Introduction to parallel computing

Kyle Niemeyer

Oregon State University

2025-02-24

Introduction to parallel computing (in Python)

If you want more, check out CS 475/575 Parallel Programming.

Approaching parallelism

How do I do many things at once?
How do I do one thing faster?

Computer: perform many simultaneous tasks

Developer: determine dependencies between code and data

Up until now: serial thinking, like “x then y then z”

Benefit of parallelism: problems execute faster—sometimes much faster.

Downside to parallelism: harder to program, debug, open files, print to screen.

Why go parallel?

Important

First: wait until your code works and you need it.

The problem creates or requires too much data for a normal machine.
The sun would explode before the computation would finish.
The algorithm is easy to parallelize.
The physics itself cannot be simulated at all with smaller resources.

Scale and scalability

“Scale and Scalability” book cover

Scale and scalability

Scale: size of problem

Scale is proportional to number of processes \(P\) used, and thus the maximum degree of parallelism possible.

FLOPS: number of floating-point operations per second

Scaling up code

Scale up slowly—start with one processor, then 10, 100, etc.

scalability: how easy or hard it is to scale code

Strong scaling

strong scaling: how runtime changes as a function of processor number for a fixed total problem size.
########
> **Try it**:
Using the passage on parallel computing, answer the following:
(a) Which course is recommended to those who want more?
(b) What does FLOPS denote?
(c) With how many processors should one start when scaling up code?
########
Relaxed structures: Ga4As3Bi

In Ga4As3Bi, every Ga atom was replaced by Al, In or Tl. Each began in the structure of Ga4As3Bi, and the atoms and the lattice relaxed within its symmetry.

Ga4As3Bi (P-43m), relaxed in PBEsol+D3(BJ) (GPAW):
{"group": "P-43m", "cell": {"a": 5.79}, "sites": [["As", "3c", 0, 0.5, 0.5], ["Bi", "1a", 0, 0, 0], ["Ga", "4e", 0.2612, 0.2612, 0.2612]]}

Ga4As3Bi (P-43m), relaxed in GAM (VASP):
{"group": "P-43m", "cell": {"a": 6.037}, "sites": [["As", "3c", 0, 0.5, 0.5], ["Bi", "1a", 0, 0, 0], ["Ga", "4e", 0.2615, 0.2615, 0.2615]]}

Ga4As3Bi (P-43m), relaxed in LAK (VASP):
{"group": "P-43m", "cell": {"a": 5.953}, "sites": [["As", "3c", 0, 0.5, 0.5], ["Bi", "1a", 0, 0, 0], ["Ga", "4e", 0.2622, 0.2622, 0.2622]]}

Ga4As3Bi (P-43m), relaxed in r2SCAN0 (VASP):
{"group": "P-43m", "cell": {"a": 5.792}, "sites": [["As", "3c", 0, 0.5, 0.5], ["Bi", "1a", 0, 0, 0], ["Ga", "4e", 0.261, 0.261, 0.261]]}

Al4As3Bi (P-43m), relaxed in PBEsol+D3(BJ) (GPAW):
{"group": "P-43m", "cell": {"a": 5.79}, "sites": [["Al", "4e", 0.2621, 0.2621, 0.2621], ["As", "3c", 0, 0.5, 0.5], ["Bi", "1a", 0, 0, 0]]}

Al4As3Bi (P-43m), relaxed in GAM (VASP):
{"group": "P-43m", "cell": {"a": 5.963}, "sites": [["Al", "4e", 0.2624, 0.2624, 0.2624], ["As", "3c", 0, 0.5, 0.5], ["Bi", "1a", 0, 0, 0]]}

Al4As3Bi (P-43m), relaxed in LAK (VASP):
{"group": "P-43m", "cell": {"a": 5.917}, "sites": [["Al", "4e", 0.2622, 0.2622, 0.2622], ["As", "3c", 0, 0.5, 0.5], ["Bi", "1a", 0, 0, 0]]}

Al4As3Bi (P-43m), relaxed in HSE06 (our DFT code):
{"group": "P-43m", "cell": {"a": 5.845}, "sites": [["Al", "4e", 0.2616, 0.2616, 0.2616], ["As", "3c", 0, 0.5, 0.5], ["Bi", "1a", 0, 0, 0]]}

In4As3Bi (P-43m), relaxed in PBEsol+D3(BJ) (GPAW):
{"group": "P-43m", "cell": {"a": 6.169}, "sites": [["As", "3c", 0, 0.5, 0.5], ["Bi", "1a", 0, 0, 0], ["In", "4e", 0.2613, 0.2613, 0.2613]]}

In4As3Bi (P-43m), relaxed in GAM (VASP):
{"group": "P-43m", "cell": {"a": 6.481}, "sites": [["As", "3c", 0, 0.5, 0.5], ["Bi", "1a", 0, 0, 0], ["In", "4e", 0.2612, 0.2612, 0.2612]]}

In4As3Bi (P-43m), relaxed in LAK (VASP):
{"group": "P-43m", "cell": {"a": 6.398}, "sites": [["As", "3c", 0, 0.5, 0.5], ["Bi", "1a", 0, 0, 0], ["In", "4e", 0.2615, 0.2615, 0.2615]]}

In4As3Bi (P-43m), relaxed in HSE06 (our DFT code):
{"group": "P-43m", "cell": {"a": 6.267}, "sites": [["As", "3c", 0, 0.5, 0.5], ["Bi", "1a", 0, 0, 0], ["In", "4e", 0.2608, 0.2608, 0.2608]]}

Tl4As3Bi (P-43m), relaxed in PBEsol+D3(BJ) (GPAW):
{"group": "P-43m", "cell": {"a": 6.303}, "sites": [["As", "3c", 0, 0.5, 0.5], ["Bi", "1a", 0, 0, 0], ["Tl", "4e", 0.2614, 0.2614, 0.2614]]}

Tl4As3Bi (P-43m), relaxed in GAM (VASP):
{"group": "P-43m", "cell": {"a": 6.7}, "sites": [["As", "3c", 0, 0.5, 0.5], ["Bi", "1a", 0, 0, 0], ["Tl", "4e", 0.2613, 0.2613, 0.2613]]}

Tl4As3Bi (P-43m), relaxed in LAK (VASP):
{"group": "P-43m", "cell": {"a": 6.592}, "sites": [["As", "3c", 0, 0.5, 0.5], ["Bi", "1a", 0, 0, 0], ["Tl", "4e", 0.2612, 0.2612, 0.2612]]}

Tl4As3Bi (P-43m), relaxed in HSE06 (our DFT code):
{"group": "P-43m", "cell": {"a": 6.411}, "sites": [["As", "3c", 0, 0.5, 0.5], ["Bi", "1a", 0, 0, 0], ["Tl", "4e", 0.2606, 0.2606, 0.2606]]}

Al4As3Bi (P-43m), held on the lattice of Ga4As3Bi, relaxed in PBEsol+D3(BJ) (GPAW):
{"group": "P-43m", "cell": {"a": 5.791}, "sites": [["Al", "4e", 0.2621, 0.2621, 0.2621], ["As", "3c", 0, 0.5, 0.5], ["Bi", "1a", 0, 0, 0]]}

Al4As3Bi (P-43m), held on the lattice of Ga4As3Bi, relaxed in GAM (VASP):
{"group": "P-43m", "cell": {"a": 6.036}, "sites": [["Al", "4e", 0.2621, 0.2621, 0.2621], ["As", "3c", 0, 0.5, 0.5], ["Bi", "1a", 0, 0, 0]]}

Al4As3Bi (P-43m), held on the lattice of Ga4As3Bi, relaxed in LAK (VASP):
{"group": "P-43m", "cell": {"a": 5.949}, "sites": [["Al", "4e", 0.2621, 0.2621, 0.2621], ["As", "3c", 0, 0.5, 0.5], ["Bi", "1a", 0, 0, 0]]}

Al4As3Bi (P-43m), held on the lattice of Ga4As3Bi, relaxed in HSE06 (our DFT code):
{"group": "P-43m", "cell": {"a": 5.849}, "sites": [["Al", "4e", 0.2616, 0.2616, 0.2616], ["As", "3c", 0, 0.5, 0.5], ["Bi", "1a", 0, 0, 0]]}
########
> **Your response**:
(a) CS 475/575 Parallel Programming
(b) The number of floating-point operations per second
(c) One